More opportunities than ever to do the things I say I want/need/ought to do. But when you're on a two-week holiday all you want is to revolt against schedules, those hard metal stakes that so often cause the tent of your life to capsize instead of standing upright. You're left with deflated parachute material and wet dirt clods.
Always excuses with me! Not just with me, I realize. I also realize I'm productive generally and often take for granted all the books and articles I read; the volunteering I do; the people I'm meeting and with whom I'm corresponding, most often via email, increasingly through handwritten letters; the various projects I'm working on (not including my manuscript, despite much self-cajoling); the thinking, talking, dancing, dreaming.
Did you know I want to have a small house - a repurposed garage, portable, powered by sunlight - and live in the Pacific Northwest? It will be one big room, with a loft framing a triangular big-paned window where our bed will be. Shelving for books will line all the walls and the majority of any storage we have will be for the rest of them, and vinyl. And plants wherever we can stuff them.
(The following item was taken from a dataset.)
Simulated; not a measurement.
{"formula": "Zn2TeSe", "space_group": "Cm", "property": "point defect", "of": {"defect": "Eu on Zn's site", "site": ["Zn", "2a", 0.7463, 0, 0.2215]}, "method": {"name": "r²SCAN+rVV10 supercell at one k-point, searched from several starting structures in PBEsol, corrected for its size, and set against HSE06's band edges", "program": "VASP 6.6.1, with our DFT code for the band edges and the permittivity, and pydefect 0.10.1 for the correction", "known_error": "Levels of a 4f shell weren't checked against measurement, but in r²SCAN Eu's lay 1.1 and 2.9 eV nearer the valence band, in two crystals, than an empirical model of spectra puts them; formation energies were 0.5 eV off for Schottky and Frenkel pairs, nearly all in halides, and a like calculation of neutral oxygen vacancies was 0.8 eV off."}, "notes": ["Charges from +3 to −1 were calculated, in a supercell of 48 atoms whose images lie 11.0 Å apart. There, at one mean-value k-point, away from Γ, VASP relaxed 21 defect structures with PBEsol, and then, with r²SCAN+rVV10, the best at each charge that the defect held. A relaxation stops, often at its first step in the second functional, once it is predicted to gain under 4 meV more in the first or 8 meV in the second, and that gain is counted. One that runs out of steps may have up to 50 meV left. The size correction (after Kumagai and Oba) uses a static permittivity of 9.9 to 10.1 by axis. Of three sites it is on the one that is lowest at a charge of +1, by 0.16 and 0.61 eV in PBEsol. Its other charges were started only there, and on another site its levels may differ. Of the four sites that Zn has, only three were calculated.", "Where Eu has a partly filled d or f shell, its levels are less sure, since r²SCAN misplaces such a shell. Spin–orbit coupling is left out, though it is strong in the f shell of Eu.", "Each charge's spin was set by Hund's rule. Only the nearest neighbours are listed, so longer bonds may be left out.", "The remaining notes are on the crystal's structure and ground state.", "The gap in r²SCAN+rVV10 is typically 20 to 30% too narrow, by our tests.", "With spin–orbit coupling a gap in r²SCAN+rVV10 is usually too narrow, so it needn't be nearer the real one than the gap without."], "caution": "Some of these results are doubtful; see the notes after them.", "structure": {"cell": {"a": 13.736, "b": 4.154, "c": 7.17, "beta": 100.22}, "sites": [["Zn", "2a", 0, 0, 0], ["Zn", "2a", 0.2363, 0, 0.7482], ["Zn", "2a", 0.4827, 0, 0.4668], ["Zn", "2a", 0.7463, 0, 0.2215], ["Te", "2a", 0.4301, 0, 0.8009], ["Te", "2a", 0.6761, 0, 0.54], ["Se", "2a", 0.1819, 0, 0.0543], ["Se", "2a", 0.9276, 0, 0.2906]], "relaxed_in": "r²SCAN+rVV10", "starting_structure": "a calculated one from the Alexandria database"}, "values": {"host_band_gap_eV": 2.1, "stable_charges": [0], "further_charges_may_be_stable": true, "transition_levels": [], "formation_energy_with_fermi_level_at_valence_band_top_eV": {"0": 1.52}, "formation_energy_with_fermi_level_in_mid_gap_eV": 1.52, "growth_for_these_energies": {"favours_the_defect": "most", "chemical_potentials_from_elements_at_0_K_eV": {"Eu": -4.12, "Zn": -1.07}, "in_equilibrium_with": ["the phases into which the crystal would decompose, in its place", "solid ZnSe from the Materials Project", "solid EuSe from the Materials Project"]}, "unpaired_electrons": {"0": 7}}, "ground_state": {"method": "r²SCAN+rVV10", "program": "our DFT code", "energy_above_hull_meV_per_atom": 18, "magnetic_order": "none"}, "notes_on_the_results": {"notes": ["Aligned by the mean electrostatic potential, HSE06's valence-band top lies 0.27 eV below r²SCAN+rVV10's, and its conduction-band bottom 0.24 eV above r²SCAN+rVV10's, whose gap is 1.59 eV with the supercell's settings. These values leave out spin–orbit coupling, which narrows the ground state's gap by 0.17 eV. Unless it is said below, a deep level stays put while those edges move, so its depth changes by that edge's shift.", "The defect is neutral at every Fermi level, with no level in the gap. It isn't clear whether one of its orbitals shifts with a band edge from r²SCAN to HSE06, which leaves its donor level (between 1.70 and 2.10 eV below the conduction-band bottom) unsettled.", "At a charge of 0, with seven unpaired electrons and 99% of the atoms' spin on one Eu, it has 3 Se at 2.84 Å, 3 Zn at 3.22 to 3.39 Å and 1 Te at 3.52 Å, where Zn had 3 Se at 2.45 to 2.48 Å and 1 Te at 2.63 Å, and lies 1.2 Å off the site.", "These energies put the crystal 18 meV per atom above its competing phases of other formulas, which is within the functional's error, so it is taken as level with them, which narrows the chemical potentials' range or fixes them.", "These further numbers aren't settled. A state at a charge of +1 isn't counted, since a carrier is too loosely held for this method to be trusted on its energy. If it is counted, then by r²SCAN+rVV10's own states, at +1 and 0, (+1/0) lies 0.13 eV above the valence-band top. A carrier in a wide orbital is counted from its band edge there, and moves with it from r²SCAN to HSE06. The energy of so spread a hole depends on the cell. At its one k-point, the perfect crystal's highest filled level lies 0.22 eV below the valence-band top.", "The supercell's shape and volume were held, and the strain around this Eu reaches its images, so the formation energies may be too high or too low.", "Another form of this crystal is 4 meV per atom lower, so this one may be unstable to a distortion that this supercell can't hold."]}, "run_times": {"this_property": ["Our DFT code, r²SCAN single point, 2 runs (8 atoms): 9 s (60 k-points) and 20 s (192 k-points) on 4 vCPUs (AMD EPYC).", "Our DFT code, r²SCAN single point with band energies, 4 runs (8 atoms): from 11 s (60 k-points, bands at 15 k-points) to 27 s (60 k-points, bands at 108 k-points) on 4 vCPUs (AMD EPYC), summing to 63 s.", "Our DFT code, HSE06 single point with band energies (8 atoms, 64 k-points, bands at 1 k-point): 72 s on 16 vCPUs (AMD EPYC).", "Our DFT code, r²SCAN DFPT Γ-point phonons, permittivity and Born charges with their ground state (8 atoms, 80 k-points, 480-point k-mesh for the density and further k-points of its own for the field's response): 2.2 min on 16 vCPUs (AMD EPYC).", "pydefect, finite-size charge corrections, 19 runs: 2 to 3 s each on 4 vCPUs, summing to 40 s.", "Its runs, timed or not, include those on the perfect crystal, and any on an element, but not those behind its hull of competing phases."]}}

Also: to Ph.D. or not to Ph.D. - that is the elementary question, My Dear Watson.
What's more, I miss gardening, and have grown fully sick-and-tired of the construction site next door. I have a few potted plants on the steps that lead to our front door and one (ailing) succulent on the sill in our bathroom, but this seems hardly enough. If not for the cats, who simply cannot be deterred from ransacking any thing in their path, there would be plants lining the bases of the windows, plants on the side desk next to the telemodulator and on the kitchen table. Hell, I'd put a plant in the kitchen sink if I thought that Omar would mind his own feline business.
1:46 PM on the second-to-last day of my vacation...I think I should go back to reading Blind Assassin.